Source extract:

Puppeteer Email Scraper

A Node.js web scraping application that uses Puppeteer to search for job listings and extract email addresses from search engine results. Specifically designed for Hebrew job searches in the Israeli market.

Built in January 2019. This application demonstrates crawling search engine results, extracting URLs, parsing email addresses, validating and cleaning data, and storing results in MongoDB.

Features

🔍 Automated search engine crawling using Puppeteer
📧 Email address extraction and validation
🧹 Extensive email cleaning and normalization (Israeli domains)
💾 MongoDB storage with duplicate prevention
⚡ Performance optimization with resource blocking
🧪 Test mode support for development
🇮🇱 Hebrew search query support
🔧 Configurable search parameters and limits

Architecture

flowchart TD
    A[Start Application] --> B[Load Settings]
    B --> C{Test Mode?}
    C -->|Yes| D[Load Local Sources]
    C -->|No| E[Initialize Puppeteer]
    D --> F[Extract URLs]
    E --> G[Navigate to Search URL]
    G --> H[Block Resources]
    H --> I[Wait for Page Load]
    I --> F
    F --> J[Parse Email Addresses]
    J --> K[Clean & Validate Emails]
    K --> L[Store in MongoDB]
    L --> M{Goal Reached?}
    M -->|No| N{Max Processes?}
    M -->|Yes| O[End]
    N -->|No| G
    N -->|Yes| O

Data Flow

flowchart LR
    A[Search Keys] --> B[Build Query]
    B --> C[Search Engine]
    C --> D[HTML Content]
    D --> E[URL Extraction]
    E --> F[Email Regex]
    F --> G[Raw Emails]
    G --> H[Cleaning Logic]
    H --> I[Validation]
    I --> J[MongoDB]
    J --> K[Unique Emails]

Getting Started

Prerequisites

Node.js (v10 or higher)

Activities:
**1)** According to the text on the Puppeteer email scraper, in what month and year was the application built?
**2)** List the eight entries that appear under "Features" in the text on the Puppeteer email scraper, leaving out the emoji.
**3)** Do these statements agree with the text on the Puppeteer email scraper? Reply yes or no to each and quote the deciding words. (a) The application is specifically designed for Hebrew job searches. (b) The results are stored in MySQL. (c) The prerequisites call for Node.js v10 or higher.

Data segment:
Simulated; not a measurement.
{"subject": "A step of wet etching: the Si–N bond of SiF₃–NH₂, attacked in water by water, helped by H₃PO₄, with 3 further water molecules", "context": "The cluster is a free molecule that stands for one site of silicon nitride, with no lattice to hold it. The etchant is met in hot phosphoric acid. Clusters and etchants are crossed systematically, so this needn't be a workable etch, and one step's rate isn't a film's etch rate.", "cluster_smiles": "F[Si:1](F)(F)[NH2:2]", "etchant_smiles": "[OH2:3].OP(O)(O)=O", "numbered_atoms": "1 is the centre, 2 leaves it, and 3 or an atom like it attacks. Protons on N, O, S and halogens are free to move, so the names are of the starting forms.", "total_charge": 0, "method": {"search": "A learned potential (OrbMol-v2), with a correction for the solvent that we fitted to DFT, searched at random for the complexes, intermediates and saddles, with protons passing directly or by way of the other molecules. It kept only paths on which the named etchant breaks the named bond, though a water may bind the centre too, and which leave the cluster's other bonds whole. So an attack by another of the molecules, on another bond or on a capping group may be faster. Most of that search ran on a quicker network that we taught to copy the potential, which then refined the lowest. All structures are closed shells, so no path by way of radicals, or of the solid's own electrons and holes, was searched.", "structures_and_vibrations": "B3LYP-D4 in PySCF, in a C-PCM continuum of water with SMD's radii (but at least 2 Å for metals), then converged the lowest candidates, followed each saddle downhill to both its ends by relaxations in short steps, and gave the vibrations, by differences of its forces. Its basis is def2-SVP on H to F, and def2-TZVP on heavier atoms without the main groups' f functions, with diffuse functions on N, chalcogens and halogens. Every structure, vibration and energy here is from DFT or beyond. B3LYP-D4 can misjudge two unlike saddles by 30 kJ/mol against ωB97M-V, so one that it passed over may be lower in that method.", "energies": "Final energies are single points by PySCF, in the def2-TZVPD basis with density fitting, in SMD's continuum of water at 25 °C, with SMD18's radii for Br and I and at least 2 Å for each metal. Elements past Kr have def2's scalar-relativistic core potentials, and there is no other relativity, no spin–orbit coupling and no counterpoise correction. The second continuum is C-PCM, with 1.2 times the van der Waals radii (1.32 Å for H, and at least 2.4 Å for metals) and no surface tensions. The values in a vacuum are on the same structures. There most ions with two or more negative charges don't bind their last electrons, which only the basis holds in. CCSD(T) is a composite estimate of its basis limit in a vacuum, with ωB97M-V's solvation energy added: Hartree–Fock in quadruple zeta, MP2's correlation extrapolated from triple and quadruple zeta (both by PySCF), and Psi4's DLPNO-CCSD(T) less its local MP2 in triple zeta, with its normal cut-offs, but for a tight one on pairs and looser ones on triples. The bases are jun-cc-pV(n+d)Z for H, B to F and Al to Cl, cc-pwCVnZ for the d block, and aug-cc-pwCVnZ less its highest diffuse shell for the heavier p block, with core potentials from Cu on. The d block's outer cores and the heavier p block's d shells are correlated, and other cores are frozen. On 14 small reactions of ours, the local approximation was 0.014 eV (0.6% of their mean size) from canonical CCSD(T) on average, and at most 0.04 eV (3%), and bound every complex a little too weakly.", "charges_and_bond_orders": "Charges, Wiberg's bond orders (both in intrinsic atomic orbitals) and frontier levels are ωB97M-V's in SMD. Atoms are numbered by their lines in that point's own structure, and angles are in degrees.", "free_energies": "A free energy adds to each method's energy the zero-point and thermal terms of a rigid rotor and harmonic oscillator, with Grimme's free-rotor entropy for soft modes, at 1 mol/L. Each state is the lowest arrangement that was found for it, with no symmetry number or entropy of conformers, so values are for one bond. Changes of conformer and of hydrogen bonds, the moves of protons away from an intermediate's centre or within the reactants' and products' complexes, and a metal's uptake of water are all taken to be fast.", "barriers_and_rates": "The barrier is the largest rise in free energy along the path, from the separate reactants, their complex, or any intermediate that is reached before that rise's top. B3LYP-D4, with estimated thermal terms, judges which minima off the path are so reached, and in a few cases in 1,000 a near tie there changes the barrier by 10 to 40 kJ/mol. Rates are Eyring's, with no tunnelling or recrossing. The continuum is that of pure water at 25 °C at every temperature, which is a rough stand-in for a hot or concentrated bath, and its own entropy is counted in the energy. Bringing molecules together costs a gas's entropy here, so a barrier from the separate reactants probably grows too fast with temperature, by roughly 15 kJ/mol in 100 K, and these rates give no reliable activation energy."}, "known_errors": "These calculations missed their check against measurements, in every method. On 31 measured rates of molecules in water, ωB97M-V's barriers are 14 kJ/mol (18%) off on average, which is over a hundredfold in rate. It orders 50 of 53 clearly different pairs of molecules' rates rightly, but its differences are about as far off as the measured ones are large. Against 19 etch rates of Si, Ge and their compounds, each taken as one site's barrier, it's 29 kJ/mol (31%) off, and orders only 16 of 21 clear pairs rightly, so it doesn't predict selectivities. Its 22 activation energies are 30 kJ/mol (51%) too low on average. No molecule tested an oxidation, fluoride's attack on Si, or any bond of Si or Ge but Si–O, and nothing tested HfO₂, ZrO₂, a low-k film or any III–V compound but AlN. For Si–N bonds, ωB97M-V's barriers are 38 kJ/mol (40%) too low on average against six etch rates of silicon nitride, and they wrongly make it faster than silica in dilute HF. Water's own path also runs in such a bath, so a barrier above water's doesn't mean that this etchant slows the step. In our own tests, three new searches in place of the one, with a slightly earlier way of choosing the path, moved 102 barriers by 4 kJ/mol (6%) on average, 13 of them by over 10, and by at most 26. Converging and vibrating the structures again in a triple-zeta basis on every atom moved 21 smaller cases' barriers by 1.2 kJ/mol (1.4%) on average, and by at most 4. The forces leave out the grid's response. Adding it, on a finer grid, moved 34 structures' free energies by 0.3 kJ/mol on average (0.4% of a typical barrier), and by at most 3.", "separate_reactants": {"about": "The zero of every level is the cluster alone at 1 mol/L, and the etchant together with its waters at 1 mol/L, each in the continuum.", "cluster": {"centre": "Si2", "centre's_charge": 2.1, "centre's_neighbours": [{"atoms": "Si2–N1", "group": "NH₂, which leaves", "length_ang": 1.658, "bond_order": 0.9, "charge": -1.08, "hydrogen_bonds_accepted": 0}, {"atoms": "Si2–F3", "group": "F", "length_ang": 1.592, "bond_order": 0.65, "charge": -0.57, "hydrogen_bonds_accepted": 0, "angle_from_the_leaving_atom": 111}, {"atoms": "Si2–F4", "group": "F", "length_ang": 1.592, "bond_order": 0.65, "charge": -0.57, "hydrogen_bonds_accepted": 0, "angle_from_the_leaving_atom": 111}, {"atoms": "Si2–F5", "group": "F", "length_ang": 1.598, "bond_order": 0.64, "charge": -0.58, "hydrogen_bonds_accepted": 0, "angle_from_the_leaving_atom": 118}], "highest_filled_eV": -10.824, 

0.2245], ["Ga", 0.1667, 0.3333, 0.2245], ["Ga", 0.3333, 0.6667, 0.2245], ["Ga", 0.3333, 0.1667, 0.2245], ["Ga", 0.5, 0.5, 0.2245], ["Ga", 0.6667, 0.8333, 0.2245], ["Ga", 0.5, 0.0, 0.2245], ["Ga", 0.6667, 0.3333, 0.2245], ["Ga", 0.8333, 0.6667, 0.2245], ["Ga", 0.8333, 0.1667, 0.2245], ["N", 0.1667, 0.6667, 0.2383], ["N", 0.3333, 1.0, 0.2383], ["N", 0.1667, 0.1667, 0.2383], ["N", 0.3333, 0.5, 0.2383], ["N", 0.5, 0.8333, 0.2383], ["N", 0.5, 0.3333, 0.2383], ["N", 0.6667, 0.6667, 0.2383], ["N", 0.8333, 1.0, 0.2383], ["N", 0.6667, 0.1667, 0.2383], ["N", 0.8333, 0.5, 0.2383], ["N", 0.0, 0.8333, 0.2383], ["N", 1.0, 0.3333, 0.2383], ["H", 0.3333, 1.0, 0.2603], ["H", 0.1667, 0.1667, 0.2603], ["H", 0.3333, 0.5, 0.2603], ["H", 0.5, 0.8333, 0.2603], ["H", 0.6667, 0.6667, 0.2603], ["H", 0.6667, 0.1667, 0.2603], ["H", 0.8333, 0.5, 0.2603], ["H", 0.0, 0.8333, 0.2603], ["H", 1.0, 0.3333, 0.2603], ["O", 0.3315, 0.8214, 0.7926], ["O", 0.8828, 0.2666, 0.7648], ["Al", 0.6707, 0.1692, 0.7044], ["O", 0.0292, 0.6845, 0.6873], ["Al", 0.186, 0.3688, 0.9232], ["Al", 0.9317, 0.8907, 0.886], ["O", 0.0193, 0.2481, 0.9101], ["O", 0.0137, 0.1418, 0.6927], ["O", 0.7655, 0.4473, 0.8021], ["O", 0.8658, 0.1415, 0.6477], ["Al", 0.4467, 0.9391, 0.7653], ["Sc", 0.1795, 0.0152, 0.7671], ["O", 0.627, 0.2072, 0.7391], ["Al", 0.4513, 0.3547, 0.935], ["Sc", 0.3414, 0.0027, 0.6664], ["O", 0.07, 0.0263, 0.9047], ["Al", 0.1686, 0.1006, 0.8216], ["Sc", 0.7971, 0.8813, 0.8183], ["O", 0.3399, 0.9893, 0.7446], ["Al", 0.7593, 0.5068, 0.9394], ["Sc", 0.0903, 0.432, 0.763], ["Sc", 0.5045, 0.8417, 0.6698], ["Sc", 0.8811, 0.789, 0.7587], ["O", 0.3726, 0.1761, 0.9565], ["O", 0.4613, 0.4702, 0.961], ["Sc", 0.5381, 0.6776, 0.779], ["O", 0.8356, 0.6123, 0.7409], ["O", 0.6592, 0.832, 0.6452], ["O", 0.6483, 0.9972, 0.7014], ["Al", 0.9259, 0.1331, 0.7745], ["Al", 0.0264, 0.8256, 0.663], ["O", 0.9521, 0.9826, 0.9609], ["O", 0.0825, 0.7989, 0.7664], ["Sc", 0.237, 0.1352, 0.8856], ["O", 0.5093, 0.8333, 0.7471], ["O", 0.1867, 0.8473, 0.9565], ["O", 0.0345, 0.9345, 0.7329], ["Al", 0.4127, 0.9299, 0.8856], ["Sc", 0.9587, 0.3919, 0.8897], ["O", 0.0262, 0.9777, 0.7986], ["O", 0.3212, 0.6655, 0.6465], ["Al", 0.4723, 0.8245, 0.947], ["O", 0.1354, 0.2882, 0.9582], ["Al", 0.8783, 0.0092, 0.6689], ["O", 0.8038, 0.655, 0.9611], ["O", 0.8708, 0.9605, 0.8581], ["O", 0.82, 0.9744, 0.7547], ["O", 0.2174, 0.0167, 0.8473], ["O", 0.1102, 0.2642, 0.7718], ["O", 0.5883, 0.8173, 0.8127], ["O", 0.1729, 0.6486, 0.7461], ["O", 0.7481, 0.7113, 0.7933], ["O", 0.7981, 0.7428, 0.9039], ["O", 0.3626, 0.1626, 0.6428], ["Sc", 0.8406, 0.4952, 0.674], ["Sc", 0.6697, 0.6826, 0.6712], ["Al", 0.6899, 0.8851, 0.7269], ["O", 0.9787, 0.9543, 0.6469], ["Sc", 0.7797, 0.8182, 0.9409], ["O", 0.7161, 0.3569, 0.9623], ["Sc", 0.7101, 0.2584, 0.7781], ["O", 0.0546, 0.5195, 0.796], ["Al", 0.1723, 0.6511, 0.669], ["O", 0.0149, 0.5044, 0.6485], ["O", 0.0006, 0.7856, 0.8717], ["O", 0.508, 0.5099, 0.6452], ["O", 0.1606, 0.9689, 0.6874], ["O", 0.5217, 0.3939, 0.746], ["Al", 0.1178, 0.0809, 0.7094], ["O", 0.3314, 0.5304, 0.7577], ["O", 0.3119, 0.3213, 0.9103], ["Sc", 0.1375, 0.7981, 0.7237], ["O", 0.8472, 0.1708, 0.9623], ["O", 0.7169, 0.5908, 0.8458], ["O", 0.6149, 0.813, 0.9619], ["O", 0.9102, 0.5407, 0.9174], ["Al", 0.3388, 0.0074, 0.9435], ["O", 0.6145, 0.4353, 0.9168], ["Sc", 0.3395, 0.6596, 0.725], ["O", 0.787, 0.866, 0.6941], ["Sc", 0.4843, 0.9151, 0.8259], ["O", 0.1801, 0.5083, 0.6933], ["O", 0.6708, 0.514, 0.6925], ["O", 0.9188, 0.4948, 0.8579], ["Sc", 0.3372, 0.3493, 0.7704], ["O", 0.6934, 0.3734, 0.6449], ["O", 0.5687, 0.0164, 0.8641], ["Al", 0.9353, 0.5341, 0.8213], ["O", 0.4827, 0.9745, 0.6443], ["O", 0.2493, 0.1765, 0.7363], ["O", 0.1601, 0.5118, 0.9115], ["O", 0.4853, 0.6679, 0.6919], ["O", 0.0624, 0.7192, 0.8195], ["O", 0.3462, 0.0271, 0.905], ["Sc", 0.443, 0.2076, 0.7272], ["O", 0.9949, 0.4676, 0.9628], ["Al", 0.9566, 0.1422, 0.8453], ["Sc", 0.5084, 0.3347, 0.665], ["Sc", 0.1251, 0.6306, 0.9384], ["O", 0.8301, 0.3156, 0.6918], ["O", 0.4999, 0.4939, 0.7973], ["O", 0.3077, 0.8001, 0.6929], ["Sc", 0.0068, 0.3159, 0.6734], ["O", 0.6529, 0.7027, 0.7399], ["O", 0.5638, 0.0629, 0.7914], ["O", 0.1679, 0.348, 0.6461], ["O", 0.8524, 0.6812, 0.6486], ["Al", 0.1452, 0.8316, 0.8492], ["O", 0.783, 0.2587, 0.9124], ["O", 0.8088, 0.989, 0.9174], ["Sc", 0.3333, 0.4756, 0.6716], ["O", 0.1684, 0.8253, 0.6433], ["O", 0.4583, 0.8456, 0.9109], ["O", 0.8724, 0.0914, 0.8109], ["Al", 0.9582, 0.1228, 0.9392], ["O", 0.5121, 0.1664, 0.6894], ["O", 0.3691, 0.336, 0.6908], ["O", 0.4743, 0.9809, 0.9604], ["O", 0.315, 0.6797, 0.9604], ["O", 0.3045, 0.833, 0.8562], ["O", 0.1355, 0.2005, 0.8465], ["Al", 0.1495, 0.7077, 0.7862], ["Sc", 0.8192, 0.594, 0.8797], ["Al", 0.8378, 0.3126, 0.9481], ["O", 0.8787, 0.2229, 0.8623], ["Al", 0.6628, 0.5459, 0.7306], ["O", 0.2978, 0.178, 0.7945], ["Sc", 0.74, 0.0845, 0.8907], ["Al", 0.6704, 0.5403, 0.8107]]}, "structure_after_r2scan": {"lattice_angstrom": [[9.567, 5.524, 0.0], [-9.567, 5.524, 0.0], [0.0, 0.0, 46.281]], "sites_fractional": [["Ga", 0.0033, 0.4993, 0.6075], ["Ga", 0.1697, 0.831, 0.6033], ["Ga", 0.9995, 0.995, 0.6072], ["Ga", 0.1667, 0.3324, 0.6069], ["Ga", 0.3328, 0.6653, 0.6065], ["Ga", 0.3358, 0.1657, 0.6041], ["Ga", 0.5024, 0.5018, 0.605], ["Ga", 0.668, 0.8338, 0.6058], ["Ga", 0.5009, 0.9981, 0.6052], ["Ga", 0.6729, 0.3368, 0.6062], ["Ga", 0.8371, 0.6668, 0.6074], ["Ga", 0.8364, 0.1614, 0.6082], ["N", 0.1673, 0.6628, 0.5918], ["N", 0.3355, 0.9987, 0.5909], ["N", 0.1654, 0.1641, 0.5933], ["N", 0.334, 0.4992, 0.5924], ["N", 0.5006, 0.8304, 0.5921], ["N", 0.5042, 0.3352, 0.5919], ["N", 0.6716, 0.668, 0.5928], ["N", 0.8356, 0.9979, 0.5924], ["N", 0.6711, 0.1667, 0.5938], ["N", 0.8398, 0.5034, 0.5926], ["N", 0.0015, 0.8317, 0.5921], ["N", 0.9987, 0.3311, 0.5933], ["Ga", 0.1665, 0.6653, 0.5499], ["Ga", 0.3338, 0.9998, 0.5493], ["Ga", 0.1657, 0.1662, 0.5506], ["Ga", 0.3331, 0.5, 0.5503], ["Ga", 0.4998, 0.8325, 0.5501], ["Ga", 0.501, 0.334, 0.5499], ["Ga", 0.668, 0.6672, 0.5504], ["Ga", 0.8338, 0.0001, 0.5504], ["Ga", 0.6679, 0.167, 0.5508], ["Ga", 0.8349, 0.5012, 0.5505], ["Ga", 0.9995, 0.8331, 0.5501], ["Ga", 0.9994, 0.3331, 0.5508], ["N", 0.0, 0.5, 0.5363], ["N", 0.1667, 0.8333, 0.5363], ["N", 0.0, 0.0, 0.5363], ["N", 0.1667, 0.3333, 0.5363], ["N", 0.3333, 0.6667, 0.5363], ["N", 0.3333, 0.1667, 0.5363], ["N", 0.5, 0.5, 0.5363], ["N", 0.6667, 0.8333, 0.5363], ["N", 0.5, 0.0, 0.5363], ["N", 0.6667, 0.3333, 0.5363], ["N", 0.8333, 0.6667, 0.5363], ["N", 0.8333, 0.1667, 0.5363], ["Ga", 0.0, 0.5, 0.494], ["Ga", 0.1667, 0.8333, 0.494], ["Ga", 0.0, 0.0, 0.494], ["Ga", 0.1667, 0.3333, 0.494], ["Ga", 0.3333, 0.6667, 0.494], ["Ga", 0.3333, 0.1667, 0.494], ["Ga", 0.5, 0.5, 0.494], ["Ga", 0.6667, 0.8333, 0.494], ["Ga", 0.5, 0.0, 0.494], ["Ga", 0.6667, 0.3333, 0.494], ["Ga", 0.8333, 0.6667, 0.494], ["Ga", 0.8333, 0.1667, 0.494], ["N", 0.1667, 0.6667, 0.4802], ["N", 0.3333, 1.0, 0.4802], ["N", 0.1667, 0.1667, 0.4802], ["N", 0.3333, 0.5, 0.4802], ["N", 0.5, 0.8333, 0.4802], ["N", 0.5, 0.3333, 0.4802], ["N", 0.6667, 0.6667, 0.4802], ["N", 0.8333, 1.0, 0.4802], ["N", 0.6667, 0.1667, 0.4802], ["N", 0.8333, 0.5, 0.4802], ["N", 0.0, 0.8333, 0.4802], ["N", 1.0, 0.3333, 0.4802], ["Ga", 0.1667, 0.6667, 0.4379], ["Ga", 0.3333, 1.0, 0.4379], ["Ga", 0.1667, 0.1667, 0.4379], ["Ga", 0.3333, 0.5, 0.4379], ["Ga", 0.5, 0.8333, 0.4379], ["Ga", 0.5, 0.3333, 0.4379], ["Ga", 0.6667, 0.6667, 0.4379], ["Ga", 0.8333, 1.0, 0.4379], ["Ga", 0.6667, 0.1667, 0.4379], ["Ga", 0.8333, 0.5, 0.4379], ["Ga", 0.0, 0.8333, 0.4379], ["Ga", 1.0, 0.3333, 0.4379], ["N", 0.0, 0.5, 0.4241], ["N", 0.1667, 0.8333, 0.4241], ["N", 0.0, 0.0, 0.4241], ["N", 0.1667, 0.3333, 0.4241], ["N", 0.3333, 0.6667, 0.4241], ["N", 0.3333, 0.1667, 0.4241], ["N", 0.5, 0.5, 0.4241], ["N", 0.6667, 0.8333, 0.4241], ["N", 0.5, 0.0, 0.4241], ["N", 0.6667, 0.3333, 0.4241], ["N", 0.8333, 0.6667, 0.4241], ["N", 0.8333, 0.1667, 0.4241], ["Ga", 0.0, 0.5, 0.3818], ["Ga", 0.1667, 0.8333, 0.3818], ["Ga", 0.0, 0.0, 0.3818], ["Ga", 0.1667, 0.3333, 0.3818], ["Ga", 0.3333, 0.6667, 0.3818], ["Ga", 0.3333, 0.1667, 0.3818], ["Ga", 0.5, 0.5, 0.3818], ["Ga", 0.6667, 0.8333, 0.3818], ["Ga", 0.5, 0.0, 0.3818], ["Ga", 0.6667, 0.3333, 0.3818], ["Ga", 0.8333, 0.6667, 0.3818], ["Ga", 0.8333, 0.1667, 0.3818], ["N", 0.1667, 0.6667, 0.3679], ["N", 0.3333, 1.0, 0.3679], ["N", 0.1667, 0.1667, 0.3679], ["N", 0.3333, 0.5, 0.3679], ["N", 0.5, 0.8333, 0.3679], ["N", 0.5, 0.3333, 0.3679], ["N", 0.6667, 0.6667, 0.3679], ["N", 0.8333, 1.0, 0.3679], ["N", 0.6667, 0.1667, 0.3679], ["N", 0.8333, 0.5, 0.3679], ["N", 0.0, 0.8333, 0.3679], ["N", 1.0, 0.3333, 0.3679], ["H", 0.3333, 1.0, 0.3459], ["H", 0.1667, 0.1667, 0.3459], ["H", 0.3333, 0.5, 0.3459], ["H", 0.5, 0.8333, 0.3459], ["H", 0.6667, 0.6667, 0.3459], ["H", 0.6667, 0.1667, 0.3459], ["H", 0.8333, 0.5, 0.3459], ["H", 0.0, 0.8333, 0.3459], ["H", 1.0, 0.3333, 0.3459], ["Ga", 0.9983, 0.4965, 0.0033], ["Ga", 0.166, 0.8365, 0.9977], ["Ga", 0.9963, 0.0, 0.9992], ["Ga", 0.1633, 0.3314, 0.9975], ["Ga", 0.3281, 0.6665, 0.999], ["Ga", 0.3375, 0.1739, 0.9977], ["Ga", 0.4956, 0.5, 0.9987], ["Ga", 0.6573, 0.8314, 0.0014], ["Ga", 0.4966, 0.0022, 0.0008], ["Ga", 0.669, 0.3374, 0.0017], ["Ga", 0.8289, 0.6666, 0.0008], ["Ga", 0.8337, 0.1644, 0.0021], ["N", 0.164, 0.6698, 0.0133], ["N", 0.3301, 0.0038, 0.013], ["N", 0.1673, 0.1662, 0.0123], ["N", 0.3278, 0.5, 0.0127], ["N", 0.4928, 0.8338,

Task answers:
**1)** January 2019

**2)**
- Automated search engine crawling using Puppeteer
- Email address extraction and validation
- Extensive email cleaning and normalization (Israeli domains)
- MongoDB storage with duplicate prevention
- Performance optimization with resource blocking
- Test mode support for development
- Hebrew search query support
- Configurable search parameters and limits

**3)**
(a) Yes: "Specifically designed for Hebrew job searches in the Israeli market."
(b) No: "storing results in MongoDB"
(c) Yes: "Node.js (v10 or higher)"